→ **Assigned task**
Using the CrossViTConfig text, answer these:
(a) What default value does the signature give for num_classes?
(b) Which class uses the stage layout and classifier settings that CrossViTConfig stores?
(c) What style of multi-convolution patch embedding can be enabled or not, according to the description?

CrossViTConfig¶

class lucid.models.CrossViTConfig(img_size: tuple[int, int] | list[int] = (224, 224), patch_size: tuple[int, int] | list[int] = (12, 16), in_channels: int = 3, num_classes: int = 1000, embed_dim: tuple[int, int] | list[int] = (192, 384), depth: tuple[tuple[int, int, int], ...] | list[list[int]] = ((1, 3, 1), (1, 3, 1), (1, 3, 1)), num_heads: tuple[int, int] | list[int] = (6, 12), mlp_ratio: tuple[float, float, float] | list[float] = (2.0, 2.0, 4.0), qkv_bias: bool = False, qk_scale: float | None = None, drop_rate: float = 0.0, attn_drop_rate: float = 0.0, drop_path_rate: float = 0.0, norm_layer: type[lucid.nn.module.Module] = <class 'lucid.nn.modules.norm.LayerNorm'>, multi_conv: bool = False)¶

CrossViTConfig stores the dual-branch stage layout and classifier settings used by lucid.models.CrossViT. It defines the branch image sizes, patch sizes, embedding widths, multi-scale block depths, attention heads, and whether the dagger-style multi-convolution patch embedding is enabled.

→ **Data extracts**

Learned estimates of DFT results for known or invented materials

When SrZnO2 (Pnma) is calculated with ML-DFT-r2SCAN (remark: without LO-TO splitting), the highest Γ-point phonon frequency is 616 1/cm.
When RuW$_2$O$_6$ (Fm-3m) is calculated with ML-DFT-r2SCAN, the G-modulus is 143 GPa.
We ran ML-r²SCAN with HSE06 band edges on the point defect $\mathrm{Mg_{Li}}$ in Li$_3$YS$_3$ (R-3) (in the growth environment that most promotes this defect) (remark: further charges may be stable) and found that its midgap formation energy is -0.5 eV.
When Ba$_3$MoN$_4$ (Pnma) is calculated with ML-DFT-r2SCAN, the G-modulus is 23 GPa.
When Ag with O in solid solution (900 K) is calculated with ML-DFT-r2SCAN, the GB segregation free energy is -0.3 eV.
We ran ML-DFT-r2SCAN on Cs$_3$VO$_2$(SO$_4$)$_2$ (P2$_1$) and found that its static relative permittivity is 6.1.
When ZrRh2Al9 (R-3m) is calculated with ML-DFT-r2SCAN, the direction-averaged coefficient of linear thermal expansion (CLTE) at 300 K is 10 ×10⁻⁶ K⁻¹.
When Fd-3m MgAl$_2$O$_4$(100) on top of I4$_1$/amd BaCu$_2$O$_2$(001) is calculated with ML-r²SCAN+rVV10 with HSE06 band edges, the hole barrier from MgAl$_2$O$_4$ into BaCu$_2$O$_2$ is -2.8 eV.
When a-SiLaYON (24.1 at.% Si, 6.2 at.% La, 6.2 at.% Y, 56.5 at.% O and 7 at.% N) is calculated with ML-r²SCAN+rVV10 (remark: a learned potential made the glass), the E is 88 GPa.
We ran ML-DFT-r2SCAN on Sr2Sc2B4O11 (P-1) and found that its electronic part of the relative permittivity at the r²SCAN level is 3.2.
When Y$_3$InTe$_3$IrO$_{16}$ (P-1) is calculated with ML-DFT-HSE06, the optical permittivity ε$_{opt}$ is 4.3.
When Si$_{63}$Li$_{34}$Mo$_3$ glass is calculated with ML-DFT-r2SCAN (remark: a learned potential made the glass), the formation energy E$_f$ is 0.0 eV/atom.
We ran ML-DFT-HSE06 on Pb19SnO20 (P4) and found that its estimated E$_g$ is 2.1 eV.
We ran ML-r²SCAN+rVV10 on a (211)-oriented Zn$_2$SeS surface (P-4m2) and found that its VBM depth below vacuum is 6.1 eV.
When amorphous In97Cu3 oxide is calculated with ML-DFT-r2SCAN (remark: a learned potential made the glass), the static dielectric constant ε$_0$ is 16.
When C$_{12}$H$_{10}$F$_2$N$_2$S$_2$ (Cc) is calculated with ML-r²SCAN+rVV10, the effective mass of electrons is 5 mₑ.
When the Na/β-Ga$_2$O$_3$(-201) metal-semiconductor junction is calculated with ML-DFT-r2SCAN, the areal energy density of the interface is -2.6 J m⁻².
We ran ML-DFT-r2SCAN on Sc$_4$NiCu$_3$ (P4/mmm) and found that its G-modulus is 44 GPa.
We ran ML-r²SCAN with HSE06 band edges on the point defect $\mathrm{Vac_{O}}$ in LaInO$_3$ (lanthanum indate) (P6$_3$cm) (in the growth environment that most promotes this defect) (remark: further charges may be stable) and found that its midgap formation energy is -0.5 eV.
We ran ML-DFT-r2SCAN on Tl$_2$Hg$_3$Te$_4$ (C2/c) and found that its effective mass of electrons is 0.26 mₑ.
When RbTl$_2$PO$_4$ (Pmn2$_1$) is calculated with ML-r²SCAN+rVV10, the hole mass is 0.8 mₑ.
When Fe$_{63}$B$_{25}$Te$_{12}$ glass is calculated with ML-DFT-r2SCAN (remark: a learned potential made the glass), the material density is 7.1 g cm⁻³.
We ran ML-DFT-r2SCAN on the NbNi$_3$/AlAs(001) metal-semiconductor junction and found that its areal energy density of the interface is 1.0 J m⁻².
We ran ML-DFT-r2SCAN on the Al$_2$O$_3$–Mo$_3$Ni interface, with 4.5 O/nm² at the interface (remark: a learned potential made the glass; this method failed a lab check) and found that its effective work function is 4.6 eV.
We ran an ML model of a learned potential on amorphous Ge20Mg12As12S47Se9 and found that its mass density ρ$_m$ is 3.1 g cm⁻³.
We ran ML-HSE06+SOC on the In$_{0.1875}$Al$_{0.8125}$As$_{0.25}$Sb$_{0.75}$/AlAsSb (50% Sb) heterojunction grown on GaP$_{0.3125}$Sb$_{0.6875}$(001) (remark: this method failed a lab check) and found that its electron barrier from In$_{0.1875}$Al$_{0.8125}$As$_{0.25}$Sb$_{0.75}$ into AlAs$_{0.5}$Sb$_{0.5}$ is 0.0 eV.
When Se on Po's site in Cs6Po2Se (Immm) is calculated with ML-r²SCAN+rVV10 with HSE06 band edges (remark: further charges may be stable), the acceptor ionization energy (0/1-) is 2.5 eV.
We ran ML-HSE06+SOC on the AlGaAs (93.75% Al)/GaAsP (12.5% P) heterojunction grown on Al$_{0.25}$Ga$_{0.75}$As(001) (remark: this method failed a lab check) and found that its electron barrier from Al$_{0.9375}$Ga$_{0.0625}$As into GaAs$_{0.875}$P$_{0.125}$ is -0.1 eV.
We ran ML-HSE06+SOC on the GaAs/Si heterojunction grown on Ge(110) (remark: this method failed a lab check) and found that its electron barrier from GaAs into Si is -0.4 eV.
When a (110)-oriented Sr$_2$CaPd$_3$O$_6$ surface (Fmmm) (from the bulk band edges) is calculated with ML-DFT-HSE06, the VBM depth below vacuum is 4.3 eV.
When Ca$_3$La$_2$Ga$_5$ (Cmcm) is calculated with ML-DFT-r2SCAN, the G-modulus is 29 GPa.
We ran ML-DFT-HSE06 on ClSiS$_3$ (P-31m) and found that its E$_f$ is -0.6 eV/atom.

→ **Task answer**
(a) 1000
(b) lucid.models.CrossViT
(c) Dagger-style